Monday, September 12, 2016

We have to Save the Union Hotel.



The Trial of the 20th Century was undoubtedly the Lindbergh kidnapping trial.
Some people might dispute that and argue for the O. J. Simpson trial, but I have it on good authority from someone who witnessed both trials that Simpson was amateur hour on that score.
H. Alan Painter covered the Lindbergh trial as a rookie reporter and lived long enough to watch the Simpson trial on television.
The difference, of course, was technology. The Lindbergh trial had radio, black and white movie newsreeels. The Simpson trial had television, helicopters hovering over the famous white Bronco on the freeway. But atmosphere is what makes a circus.
And the Lindbergh trial had the elephants and the dancing bears and the high wire acts. Reporters signaled their colleagues out the courtroom windows as deadline approached and had many other little methods of getting the word out.
The trial is Hunterdon County’s little contribution to American history.
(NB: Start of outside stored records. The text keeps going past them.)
First-principles data

## trigonal Cd2AsI in P3m1, no. 156, free-standing 2D crystal, N = 2 layers
PBE+D3(BJ) results
average distance from each atom to its closest neighbor: 2.688 angstrom
out-of-plane distance between the outermost atoms: 11.73 angstrom
average layer-to-layer distance: 7.597 angstrom

## PdAuSn8 in C222, (010) surface, 5.8 Å film
DFT (PBEsol) results
average distance from each atom to its closest neighbor: 2.757 angstrom
film thickness (nucleus to nucleus): 2.739 angstrom
minimum atomic pair distance r_min: 2.747 angstrom

## NiZn, thin film exposing the (110) face, approx. thickness 8 Å, Hg instead of the outermost Zn
DFT (PBE) results
average distance from each atom to its closest neighbor: 2.513 angstrom
out-of-plane distance between the outermost atoms: 7.026 angstrom
substituent–host nearest-neighbor distance in the film: 2.650 angstrom

## orthorhombic In2GaAs3(100) surface in Imm2, no. 44, t_film = 4.2 Å
DFT (PBEsol) results
average distance from each atom to its closest neighbor: 2.482 angstrom
film thickness (nucleus to nucleus): 2.686 angstrom
minimum atomic pair distance r_min: 2.413 angstrom

## wurtzite ZnO(11-20) surface, t_film = 9.9 Å
DFT (PBE) results
average distance from each atom to its closest neighbor: 1.947 angstrom
film thickness (nucleus to nucleus): 8.222 angstrom
minimum atomic pair distance r_min: 1.882 angstrom

## zinc blende InSb(110) surface in F-43m, no. 216, t_film = 13.8 Å
DFT (PBEsol) results
average distance from each atom to its closest neighbor: 2.811 angstrom
film thickness (nucleus to nucleus): 12.13 angstrom
minimum atomic pair distance r_min: 2.798 angstrom

## orthorhombic ordered NiGe0.5Si0.5(100) surface in Pmn2_1, no. 31, t_film = 6.7 Å
DFT (PBEsol) results
average distance from each atom to its closest neighbor: 2.272 angstrom
film thickness (nucleus to nucleus): 5.115 angstrom
minimum atomic pair distance r_min: 2.225 angstrom

## CaZrS3 in Pnma, (010) surface, 3.7 Å film
DFT (PBEsol) results
average distance from each atom to its closest neighbor: 2.446 angstrom
film thickness (nucleus to nucleus): 3.194 angstrom
minimum atomic pair distance r_min: 2.346 angstrom

## tetragonal YSc2InN4(100) surface in I-4m2, no. 119, t_film = 11.5 Å
DFT (PBEsol) results
average distance from each atom to its closest neighbor: 2.216 angstrom
film thickness (nucleus to nucleus): 9.396 angstrom
minimum atomic pair distance r_min: 2.159 angstrom

## monoclinic MoP2(100) surface in C2/m, no. 12, t_film = 14.7 Å
DFT (PBEsol) results
average distance from each atom to its closest neighbor: 2.394 angstrom
film thickness (nucleus to nucleus): 12.97 angstrom
minimum atomic pair distance r_min: 2.210 angstrom

## cubic LiBeIrCu(110) surface in F-43m, no. 216, t_film = 5.9 Å
DFT (PBEsol) results
average distance from each atom to its closest neighbor: 2.335 angstrom
film thickness (nucleus to nucleus): 5.739 angstrom
minimum atomic pair distance r_min: 2.251 angstrom

## TaTiSi2, thin film exposing the (100) face, approximately 7 Å thick, indexed in the ordered unit cell, with V on the outermost Ti sites
DFT (PBE) results
average distance from each atom to its closest neighbor: 2.536 angstrom
out-of-plane distance between the outermost atoms: 5.437 angstrom
substituent–host nearest-neighbor distance in the film: 2.426 angstrom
r²SCAN run on (0001) ScZr3In3 surface (P63/m), 12.2 Å slab finished: average nearest-neighbor distance = 3.016 Å, separation of the film's two opposite outermost atomic planes = 10.05 Å, shortest interatomic distance = 2.940 Å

Within r2SCAN+D4, Ag2ZrCl6 (space group P-31m) is found to have a magnetic moment per atom of 0.0 μB per atom.
CaY2O4 (space group Fd-3m) was studied in DFT (r2SCAN), where its magnetic moment per atom equals 0.0 μB per atom.
Within DFT (r2SCAN), Er7Ni2Te2 (space group Imm2) (remark: 4f moments left out) is found to have a magnetic moment per atom of 0.0 μB per atom.
Within DFT (r2SCAN), RbTlTi2O5 (space group Cm) is found to have a magnetic moment per atom of 0.0 μB per atom.
Within DFT (r2SCAN), HfPdAs (space group P-62m) is found to have a magnetic moment per atom of 0.0 μB per atom.
Within DFT (r2SCAN), Ca3Zr2TiO9 (space group Pnma) is found to have a magnetic moment per atom of 0.0 μB per atom.
Pb3Br2Cl4 (space group P212121) was studied in r2SCAN+rVV10, where its magnetic moment per atom equals 0.0 μB per atom.
Li2PdBi (space group F-43m) was studied in DFT (r2SCAN), where its magnetic moment per atom equals 0.0 μB per atom.
Within r2SCAN+rVV10, Au4Zn3Bi2 (space group I4/mmm) is found to have a magnetic moment per atom of 0.0 μB per atom.
Within r2SCAN+rVV10, Ba3Zr2Se3S4 (space group I4/mmm) is found to have a magnetic moment per atom of 0.0 μB per atom.
CsCu2S2 (space group Imm2) was studied in r2SCAN+rVV10, where its magnetic moment per atom equals 0.0 μB per atom.
BaP3 (space group P21/c) was studied in r2SCAN+rVV10, where its magnetic moment per atom equals 0.0 μB per atom.
AsNS2F6 (space group C2/m) was studied in optB86b-vdW, where its magnetic moment per atom equals 0.0 μB per atom.
Within r2SCAN+rVV10, PbGeTe2 (space group R3m) is found to have a magnetic moment per atom of 0.0 μB per atom.
Within r2SCAN+rVV10, K2PdTe2 (space group Immm) is found to have a magnetic moment per atom of 0.0 μB per atom.
ScBe (space group Pm-3m) was studied in DFT (r2SCAN), where its magnetic moment per atom equals 0.0 μB per atom.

r2SCAN+rVV10 run on K2PtSe2 in #71, at 300 K finished: lattice heat conductivity = 3.2 W/(m·K), lattice thermal conductivity without isotope scattering = 3.2 W/(m·K), phonon thermal conductivity κ_ph in grains of size 100 nm = 2.2 W/(m·K), lattice component of thermal diffusivity = 2.1 mm²/s, C_V/V = 1.51 MJ/(m³ K), heat-capacity-weighted mean anharmonic linewidth relative to frequency (%) = 2.2
HSE06 with spin–orbit coupling run on rutile PbO2, p-type carriers finished: maximum S²σ/τ at 300 K = 46 ×10¹⁰ W/(m K² s), maximum S²σ/τ at 600 K = 100 ×10¹⁰ W/(m K² s), maximum S²σ/τ at 900 K = 130 ×10¹⁰ W/(m K² s)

Lindbergh was America’s hero. The Lone Eagle, Lucky Lindy. The man who personalized the fledgling world of aviation.
In an age where Elon Musk is testing rockets to send payloads to space for private clients and investing in self-driving cars, it may not occur to the younger folks among us that what Lindbergh did was really incredible. Several aviators had died trying to cross the Atlantic. Once Lindbergh proved it could be done transportation was forever changed.
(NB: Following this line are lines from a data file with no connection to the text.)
DFT results

In2MnCdF6 (Fm-3m), at the lattice parameters of In2MnZnF6 | MACE-MPA-0 (machine-learned potential) | lowest optical phonon frequency at Γ (imaginary shown as negative) -70.93 cm⁻¹
Cu5AuGa2 (I4/mmm) | DFT (PBEsol) (remark: doubtful: the cell and its end members may not have kept one structure) | ΔH_mix relative to Cu3Ga (Pm-3m) and Au3Ga (Pm-3m) 10.67 meV/atom
CuAgAl2Se4 (I-4) | DFT (PBEsol) | electron band mass 0.11 mₑ
Cs2AuF (R-3m) | DFT (r2SCAN) | electron band mass 0.45 mₑ
RbCsMgBr3Cl (Imm2) | DFT (PBEsol) | mean electronic dielectric constant ε∞ 2.975 | long-wavelength index of refraction (isotropic average) 1.725
SrMg2PAs (P3m1) | DFT (PBEsol) (remark: without LO-TO splitting) | top zone-centre optical mode 294 cm⁻¹
YGaSi2O7 (C2) | TASK | electron band mass 0.54 mₑ
Lu2SiS (R-3m) | BEEF-vdW (remark: without LO-TO splitting) | top zone-centre optical mode 335 cm⁻¹
BaRh2Cu (R-3m) | DFT (PBEsol) (remark: doubtful: two programs disagree under PBEsol) | ρ × λ parallel to the c axis 559.3 10⁻¹⁶ Ω m²
HP3-SiS2, ε_[001] = -4.5%, uniaxial | DFT (PBEsol) | V/N 21.5 Å3/atom [measured: unstrained SiS2 (I-42d): volume 21.34 Å³/atom (diffraction)]
HgAsAlSeTe3 (P1) | PET-OMAD-S (machine-learned potential) | formation energy per atom -0.15 eV/atom
ScGe2SbSeS4 (Cm) | optB86b-vdW | calculated electronic band gap 0.88 eV
Ga2AlAs3 (I-4m2), ε_biax = +2% in the (001) plane, all other strains zero | N12 | energy difference ΔE with respect to the unstrained lattice 8.055 meV/atom | mean in-plane stress (negative in compression) 2.974 GPa
In3Al3NP5 (P3m1) | DFT (PBEsol) | GH 38.35 GPa | polycrystalline Young's modulus (Hill) 99.58 GPa | elastic tensor component C11 139.1 GPa | elastic tensor component C12 55.80 GPa | elastic tensor component C13 48.13 GPa | elastic tensor component C33 158.9 GPa
ordered Ba0.25Sr0.5Ca0.25Se0.5S0.5 (P2/m) | DFT (PBEsol) | V/N 28.6 Å3/atom
SrMnGe (P4/nmm) | PBEsol+SOC | calculated electronic band gap 0.00 eV
Ba2CdSe2F2 (P-4m2) | DFT (r2SCAN) | electron band mass 0.33 mₑ
ordered Hg0.75Zn0.25Se (Amm2), under 2 GPa pressure | MS2 | V/N 26.5 Å3/atom
stannite Cu2ZnGeS4 (I-42m), +2.4% [001] uniaxial strain, lateral dimensions fixed | MACE-MPA-0+D3(BJ) (machine-learned potential) | energy difference ΔE with respect to the unstrained lattice 3.300 meV/atom | tension-positive uniaxial stress 2.371 GPa
Y5Ta2O12 (C2/m) | DFT (r2SCAN) | formation energy per atom -3.64 eV/atom
Mn2B2Si (Cmmm), -0.8% (001) biaxial strain | DFT (PBEsol) | lowest optical phonon frequency at Γ (imaginary shown as negative) 188.1 cm⁻¹
BaSr5S2Se4 (Cm) | DFT (PBEsol) | hole eff. mass (directional harmonic avg.) 0.478 mₑ | GH 29.20 GPa | polycrystalline Young's modulus (Hill) 72.45 GPa | highest zone-center phonon frequency of the computed cell 230.8 cm⁻¹ | ΔH_mix relative to Ba3SSe2 (P-3m1) and Sr3SSe2 (P-3m1) 7.609 meV/atom | isotropic Poisson ratio (VRH) 0.241
SrYCd4 (I-4m2) | hybrid DFT (HSE06) | calculated electronic band gap 0.00 eV
La6InAgZn4 (I4/mmm) | hybrid DFT (HSE06) | calculated electronic band gap 0.00 eV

DFT results

Formula	Case	Functional	Remark	Zinc-67 quadrupolar coupling C_Q [MHz]
low-density a-InGaZnO4 (ρ = 5.53 g/cm³)	Zn atom (bonded to 4 O; 3.95 Å from the defect) at an O vacancy holding one H (charge -1; as H on metal; the missing O was bonded to 2 In and 1 Zn; nearest metals In at 2.0 Å, In at 2.1 Å, Zn at 2.7 Å, Zn at 3.5 Å and In at 3.6 Å)	HSE06 on r2SCAN geometries	such values missed their lab check; a learned potential made the glass; it may ionize in a larger cell; metals trap two of the electrons, and in HSE06 such forms are almost never as stable as charge +1	-11.5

In a very modern-seeming action, the Lindberghs chose to move to the secluded Sourland Mountains to avoid being stalked by photographers and the public decades before Fellini’s Paparazzo would lend his name to the phenomenon. There tragedy struck, forever placing Flemington in the public lexicon.
The courthouse, already an old building, was the scene of uncontrolled chaos. Rules about courtroom decorum by the press were in their infancy, as were kidnapping laws. Every prominent journalist of the day crowded into the second-floor courtoom and, when the day‘s proceedings were over, adjourned to the Union Hotel, a former stagecoach stop right across Main Street.
In 1935, reporters were probably even more hard-drinking than they are now. It was certainly more acceptable. Damon Runyon had quit drinking by that time, but not Dorothy Parker, Dorothy Killgallen, Walter Winchell and H. L. Mencken. The Union Hotel was where they drank, and talked, and wrote their stories. The echoes of their typewriters still resonate through the hallways and their banter still lingers in the bar.
The courthouse was carefully restored years ago.  The hotel allowed to deteriorate.
There have been attempts to save the hotel. Now, apparently, the borough has given up. Experts in historic preservation say the hotel is salvageable. It is a matter of will.
Without the Union Hotel, the courthouse would still be the courthouse, but its historic significance would be lessened. The two buildings need to be preserved as a unit. They both played a role in Hunterdon County’s most important historic event. They must be kept together.
 Flemington has many historic buildings that have been carefully restored. Like those below.






The hotel is bigger than most, but that is a challenge, not a deterrent. Allowing the hotel to be demolished would be a tragedy for the courthouse, the borough, the county and anyone who care about history.